Farmers in U.S. Midwest Struggle Amid Prolonged Drought
NEW YORK (AFP) – Months without rain have left farmers across the vast U.S. Midwest, part of the country’s essential “breadbasket,” seeing crop yields in freefall, with some fields too damaged to harvest.
At the 4,000-acre (1,600-hectare) Tucker Farms in Venango, Nebraska, “we were only able to harvest... around 500” acres, most of it wheat, said Rachel Tucker.
Much of the rest had shriveled up under a relentlessly hot sun.
The drought has attracted grasshoppers, which threatened the flowers the Tuckers also grow -- until they brought in praying mantises to control the winged pests.
If the American West has been suffering through water shortages for years, the Midwest has not seen conditions this bad since 2012.
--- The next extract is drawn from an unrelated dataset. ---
seven groups on silicon. Between channels, a change in the insulator's conduction edge over the channel's valence edge was 0.68 eV off (root mean square), where 0.5 was allowed and predicting no change gives 0.70. A change of insulator was 0.69 eV off for electrons, against 0.64, and 0.87 for holes, against 0.92. Without silica, both were about twice as far off as predicting no change. Against internal photoemission, the conduction edges of insulators other than silica lay 0.5 eV too low on silicon, on average, and 0.5 eV too high on germanium. Barriers for holes were 0.7 eV too high on average, and Al₂O₃'s and HfO₂'s on silicon 0.9 to 2.3 eV too high. Nine of the alloy channels weren't compared, SiGe among them. The channel's gap, which the barrier for electrons subtracts, is unchecked, as are the density, the permittivity and the bonds.", "properties": {}}, "caveats": ["The potential feels no long-range field, and it sets where the ions near the interface end up, and so the interface's dipole. Melting eight pairs again in r²SCAN moved their mean barriers by up to 0.7 eV, and the standard errors leave that out.", "A stack has a gap if r²SCAN gives it over 0.3 eV at its one k-point. The others are averaged in, and the mean is unsound if they are the majority.", "By our own rule, a cell is partly crystallised if its cations' strongest Bragg peak is over half a perfect crystal's. Glassy ones have 0.15 to 0.4 of it, and some lie between.", "The hybrid's gaps of these glasses can miss those of real films by about 2 eV either way. Silica's is 9.9 eV against a measured 8.9 (Afanas'ev and Stesmans, 2000)."], "this_stack": {"electron_barrier_ev": null, "hole_barrier_ev": null, "r2scan_gap_at_one_k_point_ev": 0.004}, "mean_of_all_stacks": {"electron_barrier_ev": null, "hole_barrier_ev": null, "percent_with_a_gap": 10.0}, "partly_crystallised": false, "strongest_bragg_peak_of_the_cations": 0.186, "mean_atom_of_the_channel_faces": {"bonds_to_insulator_anions": 2.0, "bonds_to_insulator_cations": 0.125, "bonds_along_the_face": 0.0, "share_with_under_four_bonds": 0.0}, "largest_force_left_ev_angstrom": 0.031, "quench_ps": 14.7, "structure_from_learned_potential": {"lattice_angstrom": [[10.88, 0.0, 0.0], [0.0, 10.88, 0.0], [0.0, 0.0, 33.361]], "sites_fractional": [["Si", 0.9996, 0.0065, 0.4023], ["Si", 0.2152, 0.2072, 0.4137], ["Si", 0.0338, 0.516, 0.4114], ["Si", 0.2241, 0.7355, 0.4017], ["Si", 0.5336, 0.0408, 0.4098], ["Si", 0.7284, 0.2602, 0.4088], ["Si", 0.4816, 0.5075, 0.4111], ["Si", 0.7986, 0.7942, 0.4115], ["Si", 0.1335, 0.3703, 0.3705], ["Si", 0.3737, 0.1257, 0.3703], ["Si", 0.1196, 0.8778, 0.3619], ["Si", 0.3762, 0.6321, 0.3654], ["Si", 0.6118, 0.387, 0.3677], ["Si", 0.8718, 0.1424, 0.3677], ["Si", 0.6385, 0.8867, 0.3708], ["Si", 0.8833, 0.6289, 0.3714], ["Si", 0.0041, 0.2565, 0.3269], ["Si", 0.2549, 0.002, 0.3261], ["Si", 0.9966, 0.7466, 0.3248], ["Si", 0.2537, 0.4977, 0.327], ["Si", 0.4956, 0.252, 0.3273], ["Si", 0.7538, 0.0078, 0.3266], ["Si", 0.5082, 0.7588, 0.3281], ["Si", 0.7511, 0.5058, 0.3289], ["Si", 0.125, 0.125, 0.2854], ["Si", 0.375, 0.375, 0.2854], ["Si", 0.125, 0.625, 0.2854], ["Si", 0.375, 0.875, 0.2854], ["Si", 0.625, 0.125, 0.2854], ["Si", 0.875, 0.375, 0.2854], ["Si", 0.625, 0.625, 0.2854], ["Si", 0.875, 0.875, 0.2854], ["Si", 0.0, 0.0, 0.2446], ["Si", 0.25, 0.25, 0.2446], ["Si", 0.0, 0.5, 0.2446], ["Si", 0.25, 0.75, 0.2446], ["Si", 0.5, 0.0, 0.2446], ["Si", 0.75, 0.25, 0.2446], ["Si", 0.5, 0.5, 0.2446], ["Si", 0.75, 0.75, 0.2446], ["Si", 0.125, 0.375, 0.2038], ["Si", 0.375, 0.125, 0.2038], ["Si", 0.125, 0.875, 0.2038], ["Si", 0.375, 0.625, 0.2038], ["Si", 0.625, 0.375, 0.2038], ["Si", 0.875, 0.125, 0.2038], ["Si", 0.625, 0.875, 0.2038], ["Si", 0.875, 0.625, 0.2038], ["Si", 0.0, 0.25, 0.1631], ["Si", 0.25, 0.0, 0.1631], ["Si", 0.0, 0.75, 0.1631], ["Si", 0.25, 0.5, 0.1631], ["Si", 0.5, 0.25, 0.1631], ["Si", 0.75, 0.0, 0.1631], ["Si", 0.5, 0.75, 0.1631], ["Si", 0.75, 0.5, 0.1631], ["Si", 0.125, 0.125, 0.1223], ["Si", 0.375, 0.375, 0.1223], ["Si", 0.125, 0.625, 0.1223], ["Si", 0.375, 0.875, 0.1223], ["Si", 0.625, 0.125, 0.1223], ["Si", 0.875, 0.375, 0.1223], ["Si", 0.625, 0.625, 0.1223], ["Si", 0.875, 0.875, 0.1223], ["Si", 0.0038, 0.9974, 0.0826], ["Si", 0.2551, 0.2439, 0.0816], ["Si", 0.0018, 0.4954, 0.0792], ["Si", 0.2576, 0.7424, 0.0823], ["Si", 0.5076, 0.9906, 0.0795], ["Si", 0.7541, 0.2453, 0.0791], ["Si", 0.5107, 0.4885, 0.0812], ["Si", 0.7556, 0.7412, 0.0793], ["Si", 0.1282, 0.364, 0.04], ["Si", 0.3807, 0.1167, 0.0405], ["Si", 0.1323, 0.8696, 0.0446], ["Si", 0.3765, 0.6064, 0.043], ["Si", 0.6326, 0.366, 0.0355], ["Si", 0.8801, 0.1143, 0.0392], ["Si", 0.6261, 0.8575, 0.0363], ["Si", 0.8823, 0.6169, 0.0351],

“It’s even worse than 2012,” said Tucker. “Much worse.”
Her husband, whose grandfather farmed these same fields, says things have not been this bad since the so-called Dust Bowl days of the 1930s.
The story is just as grim to the south, in western Kansas.
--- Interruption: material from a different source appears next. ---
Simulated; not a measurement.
{"material": "amorphous HfSiO₄ on SiGe", "family": "amorphous insulators on silicon, germanium and other cubic channels", "design": {"channel": "SiGe", "host": "Si", "guest": "Hf", "share": 0.5, "nitrogen": 0}, "what": "one periodic stack of amorphous HfSiO₄ and SiGe(001), with two interfaces", "formula": "Hf21Ge44O100Si65", "method": "A stack is periodic, with two abrupt interfaces on SiGe(001), and has no native oxide, interlayer, hydrogen or fixed charge. The insulator has just enough extra anions to take the electrons of the faces' cut bonds. The channel is an unstrained, ordered cell of eight atoms, and not a random alloy. The insulator was melted and quenched between the faces by the learned potential PET-MAD, with every mass set to 25 u, under restraints that keep the channel whole, its back bonds free of anions, the anions apart and the film unpolarised. Then r²SCAN relaxed it for up to about eight steps at one k-point, with the channel's inner planes held, and lined up the two sides by the potentials at their atoms. The insulator's edges are medians over 6 cells of the glass alone, which PET-MAD quenched and r²SCAN relaxed. They are from PBE0 with 1/ε∞ of exact exchange, in one snapshot of PET-MAD's zero-point and 300 K vibrations. The channel's edges are HSE06's at r²SCAN's lattice, with the valence edge raised as spin–orbit coupling raises r²SCAN's. The code is our DFT code, but for the channel's lattice and spin–orbit shift and the glass's ε∞, which are VASP's.", "check_against_measurements": {"summary": "This method failed its check, against internal photoemission from one group on 12 channels and photoemission from seven groups on silicon. Between channels, a change in the insulator's conduction edge over the channel's valence edge was 0.68 eV off (root mean square), where 0.5 was allowed and predicting no change gives 0.70. A change of insulator was 0.69 eV off for electrons, against 0.64, and 0.87 for holes, against 0.92. Without silica, both were about twice as far off as predicting no change. Against internal photoemission, the conduction edges of insulators other than silica lay 0.5 eV too low on silicon, on average, and 0.5 eV too high on germanium. Barriers for holes were 0.7 eV too high on average, and Al₂O₃'s and HfO₂'s on silicon 0.9 to 2.3 eV too high. Nine of the alloy channels weren't compared, SiGe among them. The channel's gap, which the barrier for electrons subtracts, is unchecked, as are the density, the permittivity and the bonds.", "properties": {}}, "caveats": ["The potential feels no long-range field, and it sets where the ions near the interface end up, and so the interface's dipole. Melting eight pairs again in 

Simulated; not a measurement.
{"formula": "CsAgBr2", "space_group": "P4/nmm", "property": "band gap under pressure", "method": {"name": "r²SCAN+rVV10, from cells of slightly less and more volume with the shape and atoms relaxed, at 0 K", "program": "dft", "known_error": "In our tests of r²SCAN on nine mostly stiff crystals without moments, the gap's dE/d ln V was on average 1.0 eV from the measured one and its dE/dP 7 meV per GPa, though a soft crystal's error per GPa can be many times that."}, "notes": ["The remaining notes are on the crystal's structure and ground state.", "r²SCAN+rVV10 puts Cu's and Ag's filled d levels too high, so such a compound's gap is typically 1 to 2 eV too narrow, and can close."], "values": {"gap_slope_with_pressure_meV_per_GPa": 110, "gap_slope_with_log_volume_eV": -2.16, "least_direct_gap_slope_with_log_volume_eV": -2.12, "hydrostatic_bulk_modulus_GPa": 19.7}, "structure": {"origin_choice": 2, "cell": {"a": 5.232, "c": 10.114}, "sites": [["Cs", "2c", 0.25, 0.25, 0.2875], ["Ag", "2c", 0.25, 0.25, 0.8975], ["Br", "2a", 0.75, 0.25, 0], ["Br", "2c", 0.25, 0.25, 0.6391]], "relaxed_in": "r²SCAN+rVV10", "starting_structure": "a calculated one from the Materials Project"}, "ground_state": {"method": "r²SCAN+rVV10", "program": "dft", "energy_above_hull_meV_per_atom": 0, "band_gap_eV": 2.43, "magnetic_order": "none"}, "notes_on_the_results": {"notes": ["With 2% less and more volume (steps of 0.02 in ln V), and the shape and atoms relaxed, the pressure changes by +0.41 and −0.37 GPa, which is a bulk modulus of 19.7 GPa. Each 1% of volume changes a by 0.34% and c by 0.31%.", "The r²SCAN+rVV10 gap changes by +44 meV when squeezed and by −43 meV when stretched, so dE/d ln V is −2.16 eV and dE/dP is 110.0 meV per GPa.", "The least direct gap changes by +44 meV when squeezed and by −41 meV when stretched, so its dE/d ln V is −2.12 eV and its dE/dP is 107.6 meV per GPa."]}, "run_times": {"this_property": ["r²SCAN+rVV10 relaxation in a fixed cell, 5 runs (8 atoms, 150 k-points): from 7 s (1 step) to 12 s (5 steps) on 16 vCPUs (AMD EPYC), summing to 46 s.", "r²SCAN+rVV10 single point with band energies, 3 runs (8 atoms, 36 k-points): from 8 s (bands at 15 k-points) to 12 s (bands at 16 k-points) on 4 vCPUs (AMD EPYC), summing to 29 s.", "Together these used 14 vCPU-minutes."]}}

“I was catching up with some older farmers this morning,” said Marc Ramsey, whose family has farmed near the small town of Scott City for nearly a century.
“Guys that are in their 70s and 80s are saying, you know, they haven’t even experienced anything like this in their lifetime. So it’s pretty bad.”
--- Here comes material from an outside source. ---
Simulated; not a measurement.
{"what": "the Si 2p and O 1s XPS lines at a defect", "defect": "interstitial H", "place": "0.4 Å into the Si from interface 2, Si(001) under SiO₂", "stack": "SiO₂ on Si(001) (model 2)", "series": ["XPS lines: interstitial H in a stack of SiO₂ on Si(001) (model 2), by its depth at interface 2, Si(001) under SiO₂"], "model": "The clean cell has 257 atoms and is 12.2 × 12.2 Å in the plane. It repeats 18 Å of Si and 12 Å of amorphous SiO₂, with no vacuum. In the plane the Si has r²SCAN's lattice constant (a = 5.444 Å). The film is one small, fully bonded network of about 2.2 g/cm³, which stands in for the glass. The channel's atoms with one, two and three bonds to O number 5, 4 and 3 at interface 1, and 3, 4 and 5 at interface 2. The cell is one of 48 networks that were annealed by switching bonds under a model of springs, with six H atoms on chosen sorts of site. The learned potential PET-MAD relaxed the lowest, and r²SCAN chose among eight for a low energy, a clean gap, a small field in the channel and a usual density. The cell was aged until 47 anneals and pushes with PET-MAD proposed nothing that r²SCAN put 0.01 eV lower. r²SCAN then relaxed its atoms and its period. A real interface has many local structures, and this is only one.", "method": "XPS binding energies by ΔSCF in VASP 6.6.1, with plane waves to 420 eV and PAW potentials, in the screened hybrid HSE06, the meta-GGA r²SCAN and the GGA PBEsol, each self-consistent. A binding energy is the total energy with one core electron taken from one atom, less the ground state's, with the atoms held. The valence electrons relax about the hole. The hole is spherical and has no spin, and the other core electrons are frozen, so there are no multiplets, spin–orbit splittings, satellites or widths. The structures were relaxed beforehand in our DFT code's HSE06. The runs have the one k-point (¼, ¼, ¼). The electron leaves the cell, and the hole's periodic images are removed by this study's own solution of Komsa and Pasquarello's model, with the layers' calculated optical permittivities. That leaves a lone hole at its nearest interface, with the thick layer on each side going on for ever, and with any layer of under 8.5 Å between them as it is. No layer has free carriers. The defect has the lowest form that a search found near its site, from starts that were built by rule or proposed by learned potentials. It's named as it was built, and its bonds show what it became. Only a few of the added and near atoms have a hole. Most near ones were picked for a bond to an added atom or for the largest change of their potential in our DFT code, so they aren't typical. Each charge has the spin that a search for lower electronic states found in our DFT code, and keeps it with the hole. Of the charges that stayed at the defect, those given are up to three that HSE06 has lowest as the Fermi level crosses the gap of Si, with the one at its top, and the neutral one of a bare O vacancy. None past ±4 was tried. The defect's own images are removed by that model too, with static permittivities, and its cell is lined up with the clean stack at the far atoms. The PAW files are H, O and Si_GW. VASP's warning from BRMIX comes once, as a charged cell's run starts from neutral atoms' densities, and is harmless there. Where mixing didn't settle, a run went on by direct minimisation, and any error from FEXCP is that first try's.", "known_errors": "Against measurements, this study's HSE06 values (r²SCAN's at metals) were off on average by 0.33 eV (27.8%) in 50 shifts of atoms at interfaces or defects (with the right sign in 46 of the 46 of 0.3 eV or more), 0.35 eV (12.6%) in 17 shifts between layers (with the right sign in 17 of the 17 of 0.3 eV or more) and 0.40 eV (40% of a typical shift of 1 eV) in 35 lines counted from another element's or from a metal's Fermi level. Our marks are 25% with nine right signs in ten for each of the first two groups, and 0.5 eV for the third. By those, the first misses. Without GeO₂'s values, whose miss led us to change Ge's PAW file, the first group was 0.30 eV (25.6%) off, and the first misses. 60 more measured values have no calculated one, and some of those are still to come. 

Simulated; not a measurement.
{"formula": "Hf2Ta2C3", "space_group": "C2/m", "property": "Bader charges", "method": {"name": "r²SCAN, with Bader's analysis of the density", "program": "our DFT code", "known_error": "In our tests on over 100 crystals, our DFT code's and VASP's mean charges of an element differed by 0.01 e in the median, and by about 0.3 e at most, in perchlorates, where our DFT code's match a calculation with all the electrons."}, "notes": ["Sites are numbered by element in the order of the structure's list, and are given only where an element's atoms differ by 0.05 e or more.", "A Bader charge is not an oxidation state: in a salt it's usually smaller, and in an alloy it also counts how the atoms share the space.", "Our own script averages the atoms' charges, and gives any maximum of the density on a bond between two like atoms of a non-metal or metalloid to those atoms.", "Electrons between the atoms, as in an electride, count as an atom's unless the density has a maximum there.", "The values leave out spin–orbit coupling."], "structure": {"cell": {"a": 10.53, "b": 3.179, "c": 5.574, "beta": 98.57}, "sites": [["Hf", "4i", 0.1294, 0, 0.3758], ["Ta", "4i", 0.3728, 0, 0.1031], ["C", "2a", 0, 0, 0], ["C", "4i", 0.251, 0, 0.7554]], "relaxed_in": "r²SCAN", "starting_structure": "a calculated one from the Alexandria database"}, "values": {"mean_charges_e": {"Hf": 1.6, "Ta": 1.55, "C": -2.1}, "charges_of_unlike_sites_e": {"C1": -2.14, "C2": -2.08}, "mean_basin_volumes_Å3": {"Hf": 13.8, "Ta": 13.6, "C": 12.5}}, "ground_state": {"method": "r²SCAN", "program": "our DFT code", "energy_above_hull_meV_per_atom": 63, "magnetic_order": "none"}, "notes_on_the_results": {"notes": ["The remaining notes are on the crystal's structure and ground state.", "Another structure of this formula, one from Alexandria in space group C2/m too but with its atoms arranged differently, lies 24 meV per atom below the crystal."]}, "run_times": {"this_property": ["Our DFT code, r²SCAN single point with Bader charges (7 atoms, 1,024 k-points): 14 s on 16 vCPUs (AMD EPYC)."]}}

Rainfall has been almost nonexistent since late July, he said. Two inches “was all we’ve had, basically all year.”
Rex Buchanan, director emeritus of the Kansas Geological Survey, said one thing seems different from the dry years of 2010-2012: “It seems like when the rain shut off, it just completely shut off.”
Drought has hit the three major U.S. crops: wheat, corn and soybeans, and the U.S. Department of Agriculture recently had to lower its nationwide yield predictions.
Along With Kansas and Nebraska, the Midwestern state of South Dakota has also been hard-hit.
In normal times, these three states provide one-third of U.S. winter wheat production, and one-fourth of the corn output.
Approximately 30 percent of Marc Ramsey’s land is irrigated and, meaning that portion is doing better than his other fields. Tucker Farms’ single irrigated field also fares better than the others.
But even some of Ramsey’s irrigated fields are producing only 80 bushels of corn per acre, less than half the usual rate.
High levels of water usage have led to “pretty dramatic declines” in aquifers across western Kansas, Buchanan said, adding that farmers in some areas “have really struggled.”